A gun of mass M fires a bullet of mass m with a horizontal speed V. The gun is fitted with a concave mirror of focal length f facing towards the receding bullet. Find the speed of separation of the bullet and the image just after the gun was fired.

Answer 1

Given,
The focal length of the concave mirror is f and M is the mass of the gun. Horizontal speed of the bullet is V.

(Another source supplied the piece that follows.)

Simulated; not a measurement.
{"formula": "Sr2Pt2Sn3", "space_group": "C2/m", "property": "relaxed structure and formation energy", "method": {"name": "r²SCAN", "program": "our DFT code", "known_error": "On alloys and other crystals with few anions or none in our tests, it missed measured formation enthalpies by 0.05 eV per atom and volumes by 1.5% on average. Its competing phases and elements may have used any of our builds. Put on one zero, their energies agreed within 0.13 meV per atom in nine of ten, but about one magnetic run in fifty ended in another state."}, "notes": ["A learned potential took the relaxation's first steps, and DFT finished it. No distortion of lower symmetry was looked for, except any that an order of spins or orbitals brings, so the crystal may be unstable against one.", "The values with spin–orbit coupling rest on a further run, with no atom moved. All the others leave it out. In our tests on six compounds, our DFT code and VASP differed by 0.01 eV per atom on average in the coupling's effect on the formation energy.", "The hull is built from a list of measured and predicted phases of these elements, in the same method. Most of those were relaxed by a learned potential and then loosely by DFT, which in a few left the potential's cell as it was.", "In our tests the cohesive energies of 22 transition metals missed by 0.4 eV per atom on average, and a compound carries its elements' errors in proportion.", "The states at the Fermi level are averaged over about 0.1 eV.", "A label such as Sn1 counts that element's sites, in the structure's order.", "The formation energy is relative to fcc Sr (ferromagnetic in r²SCAN, unlike the real metal; the moments lower that metal by about 8 meV per Sr atom), fcc Pt and grey Sn.", "Our list of phases has no other structure of this formula, so none was compared.", "r²SCAN puts grey tin, the reference for Sn, about 0.1 eV per atom too far below white tin, the metal (against the real difference in Mehl et al., arXiv:2010.07168). So a metal's formation energy can be about 0.1 eV too high for each Sn atom, as our fit to measured intermetallics also finds, with a wide scatter. That changes its energy above the hull only where elemental Sn is a competing phase."], "structure": {"cell": {"a": 11.501, "b": 4.38, "c": 7.793, "beta": 116.57}, "sites": [["Sr", "4i", 0.3547, 0, 0.2123], ["Pt", "4i", 0.3594, 0, 0.7683], ["Sn", "2a", 0, 0, 0], ["Sn", "4i", 0.1294, 0, 0.4446]], "relaxed_in": "r²SCAN", "before_relaxation": {"source": "a calculated one from the Alexandria database", "space_group": "C2/m", "cell": {"a": 11.44, "b": 4.431, "c": 7.81, "beta": 115.57}, "sites": [["Sr", "4i", 0.3536, 0, 0.21], ["Pt", "4i", 0.3593, 0, 0.7683], ["Sn", "2a", 0, 0, 0], ["Sn", "4i", 0.1282, 0, 0.4458]]}}, "values": {"formation_energy_eV_per_atom": -0.747, "energy_above_hull_meV_per_atom": 114, "cohesive_energy_eV_per_atom": 4.28, "band_gap_eV": 0.0, "states_at_fermi_level_per_eV_per_atom": 0.46, "unenhanced_sommerfeld_coefficient_mJ_per_K2_per_mol_of_atoms": 1.09, "density_g_per_cm3": 8.72, "volume_Å3_per_atom": 25.08, "magnetic_order": "none", "formation_energy_with_spin_orbit_eV_per_atom": -0.725, "band_gap_with_spin_orbit_eV": 0.0, "states_at_fermi_level_with_spin_orbit_per_eV_per_atom": 0.46, "dimensions_of_bonding": 3, "is_polar": false, "nearest_neighbours_Å": {"Pt–Sn": 2.72, "Sr–Pt": 3.22}, "neighbours": {"Sr": "4 Pt (1 at 3.22, 2 at 3.35 and 1 at 3.48 Å), 8 Sn at 3.40 to 3.77 Å and 2 Sr at 3.80 Å", "Pt": "5 Sn (1 at 2.72, 2 at 2.78 and 2 at 2.84 Å) and 4 Sr (1 at 3.22, 2 at 3.35 and 1 at 3.48 Å)", "Sn1": "4 Pt at 2.84 Å, 2 Sn at 3.10 Å and 6 Sr (4 at 3.58 and 2 at 3.65 Å)", "Sn2": "3 Pt (1 at 2.72 and 2 at 2.78 Å), 4 Sn (1 at 3.10, 2 at 3.33 and 1 at 3.45 Å) and 5 Sr (2 at 3.40, 2 at 3.60 and 1 at 3.77 Å)"}, "shortest_distances_of_other_pairs_Å": {"Pt–Pt": 3.61}, "lowest_mixture_of_other_formulas": [{"formula": "SrPtSn2", "space_group": "Cmcm", "share_of_atoms": 0.571, "formation_energy_eV_per_atom": -0.806, "structure_is_by_analogy": true}, {"formula": "SrPtSn", "space_group": "Pnma", "share_of_atoms": 0.429, "formation_energy_eV_per_atom": -0.934, "structure_is_from": "the Materials Project"}], "energy_above_that_mixture_meV_per_atom": 114}, "notes_on_the_results": {"notes": ["No lower state came from starting with parallel or opposed spins."]}, "run_times": {"relaxation_and_ground_state": ["The learned potential PET-MAD, first guess at the structure, which DFT may not use (7 atoms): 13 s on 4 vCPUs (AMD EPYC).", "Our DFT code, r²SCAN single point, 6 runs (7 atoms): from 11 s (192 k-points, light settings) to 28 s (192 k-points, spin-polarised, light settings) on 4 vCPUs, summing to 1.8 min.", "Our DFT code, r²SCAN single point, 5 runs: from 8 s to 17 s (both of those: 14 atoms, 96 k-points, spin-polarised, light settings) on 16 vCPUs, summing to 58 s.", "Our DFT code, r²SCAN relaxation, 2 runs (7 atoms, 5 steps): 10 s (240 k-points) and 20 s (525 k-points) on 16 vCPUs (AMD EPYC).", "Our DFT code, r²SCAN single point with band energies (7 atoms, 288 k-points, bands at 378 k-points): 12 s on 16 vCPUs (AMD EPYC).", "Our DFT code, r²SCAN single point with density of states (7 atoms, 108 k-points, 864-point k-mesh for the density of states): 11 s on 16 vCPUs (AMD EPYC).", "Our DFT code, r²SCAN+SOC single point with density of states (7 atoms, 108 k-points, 864-point k-mesh for the density of states): 25 s on 16 vCPUs (AMD EPYC).", "Together these used 44 vCPU-minutes."]}}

Let the recoil speed of the gun be V_g
Using the conservation of linear momentum we can write,
MV_g = mV
$\Rightarrow V_{\mathrm{g}}=\frac{m}{M}V$
Considering the position of gun and bullet at time t = t,
For the mirror, object distance, u = − (Vt + V_gt)
Focal length, f = − f
Image distance, v = ?
Using Mirror formula, we have:

$$\begin{gathered} \frac{1}{v}+\frac{1}{u}=\frac{1}{f} \\ \Rightarrow \frac{1}{v}=\frac{1}{-f}-\frac{1}{u} \\ \Rightarrow \frac{1}{v}=-\frac{1}{f}+\frac{1}{(Vt+V_{\mathrm{g}}t)} \\ \Rightarrow \frac{1}{v}=\frac{-(Vt+V_{\mathrm{g}}t)+f}{(Vt+V_{\mathrm{g}}t)f} \\ \Rightarrow v=\frac{-(V+V_{\mathrm{g}})tf}{f-(V+V_{\mathrm{g}})t} \end{gathered}$$

The separation between image of the bullet and bullet at time t is given by:

$$\begin{gathered} v-u=\frac{-(V+V_{\mathrm{g}})tf}{f-(V+Vg)t}+(V+V_{\mathrm{g}})t \\ =(V+V_{\mathrm{g}})t\left[\frac{f}{f-(V+V_{\mathrm{g}})t}+1\right] \\ =2\left(1+\frac{m}{M}\right)Vt \end{gathered}$$

Differentiating the above equation with respect to 't' we get,
$\frac{d(v-u)}{dt}=2\left(1+\frac{m}{M}\right)V$
Therefore, the speed of separation of the bullet and image just after the gun was fired is $2\left(1+\frac{m}{M}\right)V$.